The work continued under President Hoover’s administration. Hoover built a house near a stream where he caught the best trout he had ever eaten. In later years he donated the house and land to the Federal Government as part of the park. Today it is known as Camp Hoover .
Waterfalls ran over rocks as water streamed down the mountain sides in warm weather and birds began to return to the region as trees and underbrush grew back. When you reached the sites suitable for camping, tranquility prevailed.
Hoover felt the desire to build a highway across the mountain ridge so that anyone could enjoy the scenery in the valleys below. He called the highway project the “Skyline Drive.” He gave the inhabitants in the valleys work, starting to clear land for the drive as they worked with axes, saws picks and shovels in the beginning.
When Franklin D. Roosevelt became president in the depth of the Great Depression, he initiated work for the unemployed through WPA, NPA and CCC Camps. The latter composed of older teenagers and young men, who lived in camps near the area they worked. Many who attended school when it was in session left for camp the first of June and returned the first of September. Older young men worked through most of the year except when winter weather prevented them.
President Roosevelt felt the Skyline Drive project was prime work for CCC
Camp boys. They began in 1936 and others brought in heavy road-building
machinery to assist the boys in the construction. The President visited
them from time to time, eating with the boys at Skyland where they camped.
They completed the highway in 1939, having cost less than $50,000 per mile
that today would be over a million dollars per mile. President Roosevelt
dedicated the Shenandoah Project after they completed the Skyline Drive.

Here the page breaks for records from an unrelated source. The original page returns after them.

{"compound": "Ni2CoMoSi5 (100)", "space_group": "Imm2, No. 44", "system": "t_film = 5.7 Å", "method": "HSE06 hybrid DFT", "calculated electronic band gap [eV]": 0.0}
{"compound": "Cu4Mg2Ca", "system": "(100) thin film, approximately 8 Å thick, indexed in the unit cell of the ordered structure", "method": "HSE06 hybrid DFT", "calculated electronic band gap [eV]": 0.0}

Simulation summary

## Mg2RuIn2Ga (C2/m)
r2SCAN results
mean distance from Ga to its 12 nearest neighbours: 2.981 Å
mean distance from In to its 12 nearest neighbours: 2.990 Å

At the DFT-PBEsol level, N2 Ta1 Ti1 (P4/mmm) shows a mean atomic volume of 10 A^3/atom.

At the DFT-PBE level, O5 Sb1 Ta1 (P1) (P1 order with 33% unlike pairs) (remark: doubtful: it includes the strain energy of another functional's geometry) shows a ΔE_f of -2.0 eV atom⁻¹.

Simulation summary

When AlTl3HgMg5 (space group #99) (wavelength: 800, thickness: 10) is calculated with PBE, the C* value in CIELAB colour space is 3, the flat-surface solar absorptance is 14 %, the luminous transmittance T_lum at a film thickness of 10 nm is 17 % and the spectral bandwidth of optical hyperbolicity is 0.00 eV.
We ran PBEsol on Pt2LiB2 (space group #139) (wavelength: 633, thickness: 10) and found that its C* value in CIELAB colour space is 4, its flat-surface solar absorptance is 50 %, its light transmittance τv of a layer of thickness 10 nm under daylight illumination is 29 %, its spectral bandwidth of optical hyperbolicity is 0.00 eV and its reflectance contrast between polarisations at 633 nm is 0 points.
We ran r2SCAN on AuPdNb6 (space group #200) (wavelength: 633, thickness: 10) and found that its C* value in CIELAB colour space is 1, its flat-surface solar absorptance is 31 %, its light transmittance τv of a layer of thickness 10 nm under daylight illumination is 12 %, its spectral bandwidth of optical hyperbolicity is 0.00 eV, its reflectance contrast between polarisations at 633 nm is 0 points and its spectrally averaged (400–700 nm) volume-normalised absorption of a small nanosphere in water is 9.5 μm² per μm³.
When ZnAu4Sr (space group #65) (wavelength: 827, thickness: 10) is calculated with r2SCAN+rVV10, the C* value in CIELAB colour space is 15, the flat-surface solar absorptance is 25 %, the light transmittance τv of a layer of thickness 10 nm under daylight illumination is 48 %, the spectral bandwidth of optical hyperbolicity is 0.00 eV and the reflectance contrast between polarisations at 827 nm is 20 points.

* interfacial Sb occupying an Ge-or-Si site in the CoSi2(001)/Si0.5Ge0.5(001) contact, at a coverage of 1.62 × 10¹⁴ atoms cm⁻²: r²SCAN (remark: a nearly equal site gives another shift; an idealized interface; this method failed its lab check) Schottky barrier height change for electrons relative to the clean interface -0.33 eV
* Se_As at the Pd(001)/GaAs(001) interface, at a coverage of 0.78 × 10¹⁴ atoms cm⁻²: r²SCAN (remark: an idealized interface; this method failed its lab check on Si and Ge) Schottky barrier height change for electrons relative to the clean interface -0.08 eV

DFT results

According to HSE06 hybrid DFT, monoclinic SbIn₃S₄Te₂ [Cm, monoclinic] has a formation energy of -0.4 eV/atom. According to PBEsol+SOC, tetragonal intermetallic Hf₂CoPd₉ [P4/mmm, tetragonal] has a density of states within about 0.4 eV of the Fermi level of 0.705 states/eV per atom, a largest spin moment on one atom of 2.119 μB and a largest orbital moment on one atom, in size of 0.183 μB.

DFT results

At the LDA level, Sc2SeS in R-3m shows a mean atomic volume of 18 Å3/atom.
At the LDA level, SrPd2Ga3 in P6/mmm, #191 shows a mean atomic volume of 18 Å3/atom.
According to PBEsol, PtCuAl2 in I-4m2 has a mean atomic volume of 14 Å3/atom.
At the AM05 level, La2Ag2SbP in P-6m2, #187 shows a mean atomic volume of 24 Å3/atom.
According to LDA, MgCdO2 in Pmmn, #59 has a mean atomic volume of 11 Å3/atom.
At the LDA level, Zn4SSeTe2 in Cm (+3% uniaxial strain along [010]) shows a mean atomic volume of 24 Å3/atom.
At the r2SCAN+D3(BJ) level, InGa5P3Sb3 in P3m1, #156 shows a mean atomic volume of 25 Å3/atom.
According to PET-OMat-S (machine-learned potential), Y2Mn2CSi2 in C2/m (at 1.5 GPa) has a mean atomic volume of 16 Å3/atom.
At the r2SCAN+rVV10 level, Au2SiTe3 in Cmc2_1, #36 shows a mean atomic volume of 30 Å3/atom.
When SrC2 (I4/mmm) is measured, the volume is 19.09 Å³/atom (diffraction). According to vdW-DF3-opt1, strontium dicarbide in C2/m, #12 has a mean atomic volume of 19 Å3/atom.
According to HSE06, CsScCdI6 in P312, #149 has a mean atomic volume of 49 Å3/atom.
At the PET-OMat-S (machine-learned potential) level, InGa4AsSb4 in R3m, #160 shows a mean atomic volume of 30 Å3/atom.
At the PET-OMat-S (machine-learned potential) level, Rb2CsTeH in P4/mmm, #123 shows a mean atomic volume of 39 Å3/atom.
According to PET-OMat-S (machine-learned potential), CaCu2P in I-4m2, #119 has a mean atomic volume of 18 Å3/atom.
At the BLYP level, TiCuGa2 in P4/mmm, #123 shows a mean atomic volume of 16 Å3/atom.
At the PBEsol level, Ga3InN3As in P3m1, #156 shows a mean atomic volume of 15 Å3/atom.
According to LDA, Te2SbAsI2 in Pm, #6 has a mean atomic volume of 33 Å3/atom.
According to HSE06, Zn2SnTe2Se2 in P2, #3 (pressurized to 6 GPa) has a mean atomic volume of 26 Å3/atom.
According to PBEsol, Be4Te3Se in Amm2, #38 (+2% (010) biaxial strain) has a mean atomic volume of 22 Å3/atom.
According to PBEsol+D3(BJ), Al3N2P in P3m1, #156 has a mean atomic volume of 13 Å3/atom.
According to r2SCAN+SOC, LaIr2Ga2 in I4/mmm, #139 has a mean atomic volume of 19 Å3/atom.
In experiments on unstrained CaSiO3 (C2/c), the volume is 13.27 Å³/atom (diffraction). At the r2SCAN level, two-layer pseudowollastonite (calcium metasilicate) in C2/c, #15 (uniaxial strain ε = +2.4% along [001]) shows a mean atomic volume of 13 Å3/atom.
At the r2SCAN level, YScGe2O7 in C2, #5 shows a mean atomic volume of 13 Å3/atom.
At the PBEsol level, CsIn4Cl5 in I4/m, #87 shows a mean atomic volume of 33 Å3/atom.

GaAl3P3Sb in Cm, at 2 GPa / HSE06 / computed bandgap energy: 1.08 eV
B2 CoTi in Pm-3m / r²SCAN / computed bandgap energy: 0.00 eV [experimental value: band gap = 0 eV (a metal, no gap)]
ZrTiAgIn in P4mm / mBEEF / computed bandgap energy: 0.00 eV
BiAlO2S in P4mm / HSE06 / computed bandgap energy: 3.06 eV
LaZnAl in Imm2, +2% biaxial strain in the (001) plane, other dimensions held / PBEsol / computed bandgap energy: 0.00 eV
Cs2TiCl4Br2 in C2/m / DD-RSH-CAM+SOC / computed bandgap energy: 4.80 eV
In3GaS3Se3 in R3, -1% biaxial strain in the (0001) plane / HSE12 / computed bandgap energy: 0.72 eV
SrPb5Te6 in C2/m, (010) plane strained biaxially by +1.5% / HSE06 / computed bandgap energy: 1.58 eV
NiC2N2SeS in Cm / r²SCAN / computed bandgap energy: 1.08 eV
hafnium orthosilicate in I4_1/amd, (001) plane strained biaxially by +3% / HSE06 / computed bandgap energy: 6.88 eV [experimental value: unstrained HfSiO4 (amorphous): band gap = 6.0 eV]
Pd2CuAl in P4/mmm / TM / computed bandgap energy: 0.00 eV
zinc telluride in P3m1 / mBEEF / computed bandgap energy: 1.84 eV [experimental value: ZnTe (cubic, F-43m): band gap = 2.26 eV (300 K)]
CaSe2 in C2/c / SOGGA11-X / computed bandgap energy: 3.17 eV
ordered LiCl0.75Br0.25 in Pm-3m / HSE06 / computed bandgap energy: 7.32 eV
cadmium diarsenide in I4_122, at 4.5 GPa / HSE06@PBE / computed bandgap energy: 0.80 eV [experimental value: CdAs2 (I4122) at ambient pressure: band gap = 1.0 eV (approximate value, crystalline)]
Zr2Mo2C3Si in Imm2 / BEEF-vdW / computed bandgap energy: 0.00 eV
Sc2SbS in C2/m / HSE06 / computed bandgap energy: 0.00 eV
Sn7C in Pmm2, +1.5% strain along the [001] axis, no transverse cell relaxation / MS2 / computed bandgap energy: 0.00 eV
CaAgSeCl in R-3m, (0001) plane strained biaxially by +1.5% / mBJ / computed bandgap energy: 2.83 eV
CdZn4Se2Te3 in R3m, uniaxial strain ε = -2% along [1-100] / LDA / computed bandgap energy: 0.00 eV
magnesium metastannate in C2/m / SCAN+rVV10 / computed bandgap energy: 2.71 eV [experimental value: MgSnO3 (phase not stated): optical gap = 3.38 eV (film, direct allowed, spray-deposited from 1:1 Mg:Sn solution, annealed at 500 C, Tauc plot)]
K2SnGeBr6 in R3 / Hartree-Fock / computed bandgap energy: 6.42 eV
MgB2Se4 in I4/m / B3LYP+SOC / computed bandgap energy: 2.65 eV
gamma′-trinickel aluminide in Pm-3m, uniaxial strain ε = +2% along [001] / optB86b-vdW / computed bandgap energy: 0.00 eV [experimental value: unstrained Ni3Al (Cu3Au type, Pm-3m): band gap = 0 eV (a metal, no gap)]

* CoSBr, two-dimensional structure: r²SCAN electron affinity 5.57 eV
* B1 rubidium fluoride: GGA-PBE (remark: doubtful) hole mass (harmonic mean over directions) 3.263 m_e
* SnSTe (P21/m), +3% biaxial strain in the (010) plane: PBE+D3(BJ) lattice constant a 6.281 Å, lattice constant b 3.799 Å, lattice constant c 6.944 Å, density 5.585 g/cm³, mean distance to the nearest neighbour 2.730 Å, shortest distance from Sn to its first shell of neighbours 2.612 Å
* cubic HfO2 (Fm-3m): GW (G0W0 from PBE) theoretical band gap 5.53 eV [experiment: HfO2 (phase not stated): band gap = 6.0 eV (gate oxide)]
* orthorhombic CdAgPO4 (Cmcm, #63), -0.5% biaxial strain in the (001) plane: PET-OMAD-S (machine-learned potential) energy relative to the unstrained cell 0.302 meV/atom, mean in-plane stress, positive in tension -0.768 GPa
* LiScTe4 (P21/c), +2.25% shear strain between [010] and [001]: HSE theoretical smallest direct gap 0.819 eV
* O3-NaCoO2 (R-3m): GGA-PBEsol bulk modulus 153 GPa
* HfZrO4 (Pmn21), at 20 GPa: r²SCAN lattice constant a 3.178 Å, lattice constant b 9.450 Å, lattice constant c 4.611 Å, density 8.003 g/cm³, mean distance to the nearest neighbour 2.032 Å, mean distance from the Zr site to its 6 nearest neighbours 2.055 Å
* argutite (germanium(IV) oxide): r²SCAN (remark: doubtful: it includes the strain energy of another functional's geometry) energy relative to the P3221 structure -111.1 meV/atom
* monoclinic ZnC2Se2 (Pc, #7), at 2 GPa: GGA-PBEsol volume 14.6 Å³ per atom
* TaTiCo6 (P-6m2): MACE-MPA-0 (machine-learned potential) bulk modulus 206 GPa
* CaCd2P2 (P-3m1): PBEsol0 theoretical smallest direct gap 2.259 eV [experiment: band gap = 1.58 eV (powder, photoluminescence)]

revTPSS predicts that PdSc5Ge2 (Cmcm) has an atomic volume of 20 Å^3/atom.
DFT-r2SCAN gives Co5Pt4 (Cmcm) a ΔEf of -0.1 eV atom⁻¹.
DFT-PBEsol predicts that Pd6Y2B(01-12) surface (R-3m) has a specific surface energy of 1.7 J/m2.
r2SCAN+rVV10 gives ordered Cs0.5K1.5SiAs2 (C2/m) a theoretical bandgap energy of 1.3 eV.
DFT-r2SCAN gives Al2MgSi2O8 (Cmce) a self-trapping energy EST of a hole of 0.82 eV and a STH level depth of 2.40 eV.
r2SCAN+rVV10 predicts that Cd(OH)Cl (R3m) (gap: HSE06, wavelength: 589, thickness: 500) has a theoretical Kane energy at the minimum direct band gap of 0.15 eV.
DFT-r2SCAN gives NbB3O6 (Pm) an atomic volume of 13 Å^3/atom.
PBEsol, with faces that a learned potential relaxed and DFT didn't predicts that BaSr4Zn2HfN6 (P4/nmm) has a nanoparticle formation energy ΔEf at a size of 5 nm, using slab models relaxed only with a machine-learned interatomic potential of -0.723 eV atom⁻¹.
r2SCAN+rVV10 gives NbAg3S4 (P-43m) a B0 of 27 GPa.
DFT-r2SCAN predicts that In2SiO4 (Fd-3m) has a ΔEf of -1.8 eV atom⁻¹.
DFT-r2SCAN predicts that Sn2Mn(111) surface (I4/mcm) has a workfunction of 4.2 eV.
RPBE gives Ga2Y4O9(20-1) surface (P21/c) (remark: on (20−1), next to O and Y) an Ea(H2(g) dissociative adsorption, RPBE) of 0.21 eV and a RPBE transition-state energy for H2 dissociation of 0.21 eV.
DFT-r2SCAN predicts that Hf5Sc5C2N8 (R-3m) has a ΔEf of -1.9 eV atom⁻¹.
r2SCAN+rVV10 gives Sn2Ti (Fddd) a B0 of 96 GPa.
r2SCAN+U gives W12In11PdO48 (Cm) an atomic volume of 12 Å^3/atom.
r2SCAN+rVV10, against HSE06's band edges gives In replacing Sn (In_Sn) in Sn3Sc2Br12 (Ia-3d) a depth of the defect's deepest level from the nearer band edge of 1.58 eV, a position of the defect's donor level below E_CBM of 1.94 eV and an energy of the defect's acceptor level (E_VBM = 0) of 1.58 eV.
DFT (LDA) gives SnRu3 (Cmcm) a density of 11.82 g/cm³, an energy above the convex hull of competing phases of 208 meV/atom and a DOS at the Fermi level of 0.82 per eV per atom.
r2SCAN+rVV10 predicts that KSbO2(010) surface (C2/c) has an IP of 4.1 eV.
DFT-r2SCAN gives Al3Pt5(111) surface (Cmmm) a specific surface energy of 1.8 J/m2.
DFT-r2SCAN gives Al7C3N3 (P63mc) a density of 3.08 g/cm³, an energy above the convex hull of competing phases of 110 meV/atom, an E_coh of 5.56 eV atom⁻¹ and a DOS at the Fermi level of 0.10 per eV per atom. Experiment gives it a density of 3.102 g/cm³ (X-ray density, X-ray diffraction).
DFT-r2SCAN gives Au3LaO6 (P-3m1) a B0 of 88 GPa.
DFT-r2SCAN gives Hf11PdO24(001) surface (P1) (remark: may be polar) a specific surface energy of 1.3 J/m2.
DFT-r2SCAN predicts that Ni4As3P2 (P-6m2) has a ΔEf of -0.3 eV atom⁻¹.
r2SCAN+rVV10 predicts that MgCs2SiTe4 (I-42m) has a B0 of 20 GPa.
Computed values

crystal & space group & case & functional & remark & substitution energy [eV] \\
\hline
CdHg$_4$Zn$_3$S$_8$ & P3m1 & substitutional aluminum impurity at the zinc site (site 3 of 3), site fraction 1/9 & DFT-HSE06 & doubtful: it includes the strain energy of another functional's geometry & 0.32 \\
RuCoCuAl & F-43m & Ag substituting for Ru, 1 in 8 & SevenNet-0 (machine-learned potential) & - & -0.09 \\
MnPtPd$_2$ & P4/mmm & substitutional cobalt impurity at the manganese site, site fraction 1/8 & DFT-PBEsol & - & 0.99 \\
Sr$_2$MgAu$_4$Ge$_3$ & C222 & substitutional gallium impurity at the germanium site (4-fold site), site fraction 1/9 & DFT-r2SCAN & - & -0.18 \\
Mg$_9$Si$_5$ & P6$_3$/m & substitutional antimony impurity at the magnesium site (11-fold site), site fraction 1/18 & MS-PBEl & doubtful: it includes the strain energy of another functional's geometry & 1.36 \\
Sr3Ga2Sn3 & P21/m & Ge substituting for Sn (9-fold site), 1 in 12 & r2SCAN+rVV10 & - & 0.19 \\
ScRh$_3$B$_4$ & P6$_3$/m & substitutional magnesium impurity at the scandium site, site fraction 1/4 & DFT-HSE06 & - & 2.23 \\
Yb$_4$As$_3$ & I-43d & substitutional strontium impurity at the ytterbium site, site fraction 1/16 & DFT-PBEsol & - & 0.44 \\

He stated the country had preserved beauty and scenery of the hills for
generations to come.
In later years my husband and I made several trips over the Skyline Drive with our family. We enjoyed Lurray and other caverns with the museums that have come about during the past years. The most beautiful trip we took to the Blue Ridge occurred in October 1965. We traveled the Blue Ridge Parkway from North Carolina into Virginia toward Natural Bridge. The leaves appeared layered in golds, oranges, reds and evergreen up the mountain sides. We took Kirby’s mother and daddy with our children for the weekend. I’ve always been glad they had the opportunity to see God’s beautiful creation with us before they were too old to make the trip. We ate the Sunday night smorgasbord at Natural Bridge Hotel where Kirby and I had stayed for the better part of a week several times for our business.
If you travel farther south and west, you will reach the Smokey Mountains which includes the Appalachian Trail. They are another place of beauty and tourists flock to the area. I spent a week in the foothills of the Smokeys when I attended Christian Writer’s Conference in 1976. In July I recommend it as the perfect place to visit.
I prefer hotels or motels. But my daughter and her husband enjoy camping. For years they camped in a tents. But today they have a push-up trailer. One of their favorite campsites is in the Blue Ridge.
Whether you enjoy the beach or the mountains as I do, take time off and relax for a week or longer if possible. You will be able to accomplish more work when you return revived.